Huge headache on evaluating floor function limits

I have a few questions regarding floor functions and how to evaluate their limits:

So far, when asked to evaluate the limit of an expression's floor function, I would simply get the floor function of x and substitute this value for the expression.

For example given the problem:

lim [_x+1_] as x-> 3 from the left,

I know the function splits, giving me

2 <= x < 3 (approaching 3 from the left)

3 <= x < 4 (approaching 3 from the right)

therefore, I take 2 and plug it in to the function, giving me a result of 3. This is consistent with wolfram alpha's answer

**http://tinyurl.com/ycq75av**

However, I get the wrong answer when I do the same exact thing in:

lim [_2x-1_] as x-> -2 from the left

**- Wolfram|Alpha**

What I do is like what I have shown above, that is:

-3 <= x < -2

-2 <= x < -1

So I take -3, plug it in to (2x-1) and get (2)(-3) - 1= (-6) - 1 = -7 when the correct answer is given as -6.

The method I'm using works when I have to get the limit as x approaches -2 from the right though.
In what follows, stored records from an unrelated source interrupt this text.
A fitted model's guesses for possibly hypothetical materials (not calculations).

Calculations on Cs3Sr2Cl7 in I4/mmm with ML-r2SCAN+rVV10 yield a me* of 0.45 mₑ.

Calculations on lead in iridium at 400 K with ML-r2SCAN yield a free energy of solute segregation to grain boundaries of -1.32 eV.

Calculations on a-Ga–Te–Se (14 at.% Ga, 21 at.% Te and 65 at.% Se) with ML-r2SCAN+rVV10 (remark: a learned potential made the glass) yield a per-atom formation energy of -0.14 eV per atom.

Calculations on NbNi14Pt7 in P21/m with ML-r2SCAN yield a predicted VBM–CBM gap of 0.00 eV.

With ML-r2SCAN, we obtain for RbMg2CoH8 in P-3m1 a me* of 0.70 mₑ.

With ML-r2SCAN, we obtain for Tb2Ti28Mn7AlIr35 in P-42m (remark: 4f levels left out) a predicted VBM–CBM gap of 0.00 eV.

With ML-r2SCAN, we obtain for Ga and Sn on each other's sites in Ga4Sn3O12 in P1 (charge: 0) a total energy change on exchanging the positions of two nearby atoms of 0.25 eV.

With ML-r2SCAN, we obtain for the 4H-SiC (0001)/Mo3Si interface an interfacial energy per unit area (γ_int) of 2.24 J m-2.

With ML-r2SCAN+rVV10, we obtain for the KNa2CuBr4 (010) surface in Cmcm an ionization potential of 4.58 eV.

With ML-HSE06, we obtain for BeTe2 in Pbca a predicted VBM–CBM gap of 1.23 eV.

Calculations on Mg3P4O13 in P-1 with ML-HSE06 yield a high-frequency relative permittivity of 2.45.

Calculations on a crystalline VLaC2 gate on a-HfO2 with ML-r2SCAN (remark: a learned potential made the glass; this method failed a lab check) yield an effective metal work function of 3.53 eV.

Calculations on amorphous Fe55Si45 oxide with ML-r2SCAN+rVV10 (remark: a learned potential made the glass) yield a mass per unit volume of 3.43 g/cm3.

Calculations on Sr and Bi on each other's sites in SrSn2Bi2As4 in P-3m1 (charge: 0) with ML-r2SCAN yield a total energy change on exchanging the positions of two nearby atoms of 0.81 eV.

With ML-r2SCAN, we obtain for Y2MgZn3 in P4/mmm a bulk modulus of 62 GPa.

Calculations on N_O in Sr2Li3Al3Si6O20 in Pma2 (at the chemical potential limit most favorable to the defect) with ML-r2SCAN with HSE06 band edges (remark: further charges may be stable) yield a defect formation energy E^f for a mid-gap Fermi level of 1.81 eV.

Calculations on amorphous Si91La9 oxide with ML-r2SCAN (remark: a learned potential made the glass) yield a ΔE_form of -2.99 eV per atom.

With ML-r2SCAN+rVV10, we obtain for the Tl4In2Te5 (10-10) surface in P31m a surface energy per unit area of 0.34 J m-2.

Calculations on Ba3AuAl4 in Pmmn with ML-r2SCAN yield a free-carrier plasma frequency of 2.25 eV.

With ML-r2SCAN+rVV10 with HSE06 band edges, we obtain for the PdSe2 monolayer/Cu (100) interface (remark: this method failed a lab check) a φBn of 0.89 eV.

Calculations on a Tc3Pt gate on a-HfO2 with ML-r2SCAN (remark: a learned potential made the glass; this method failed a lab check) yield an effective metal work function of 4.30 eV.

Calculations on Va_Sb in Al2InGa3Sb6 in Cc with ML-r2SCAN+rVV10 with HSE06 band edges (remark: further charges may be stable) yield a (0/-1) thermodynamic transition level above the valence band edge of 0.32 eV.

Calculations on CaLi2SiSe2S2 in C2 with ML-HSE06 yield a high-frequency relative permittivity of 4.69.

With ML-r2SCAN+rVV10 with HSE06 band edges, we obtain for Va_As in SrCa2As2 in P-3m1 (at the chemical potential limit most favorable to the defect) (remark: further charges may be stable) a defect formation energy E^f for a mid-gap Fermi level of 0.74 eV.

So given these kinds of problems, what's the proper way of evaluating floor functions?

On the other hand, when I'm given a function

lim [_1-x_] as x-> -1 from the left, I get the intervals

-2 <= x < -1

-1 <= x < 0

Plugging in the value of -2 yields 3 when the correct answer is 2 while solving for the same function as x approaches -1 from the right should yield 1, but plugging in -1 will result in 2.

I was able to evaluate the limit as x-> -1 from the left by doing it this way:

-2 <= 1-x < -1

-3 <= -x < -2

3 > x >= 2

and getting the consistent result of 2

But if I do the same procedure to any of the previous examples, I get the wrong result. For example:

lim [_x+1_] as x-> 3 from the left

2 <= x+1 < 3

1 <= x < 2

Why does this happen?

Last question:

lim [_2x-3_] as x->-2 from the left

According to wolfram alpha the answer is -8

**- Wolfram|Alpha**

Now I'm really confused as to how this answer came up. I can get -9 via

-3 <= x < -2, getting -3 and substituting 2(-3) - 3 = -9. Where did -8 come from?

Any help regarding any of my questions would be greatly appreciated, especially with regard to the proper steps in evaluating floor functions in general.

On another note, is it possible that wolfram alpha is wrong?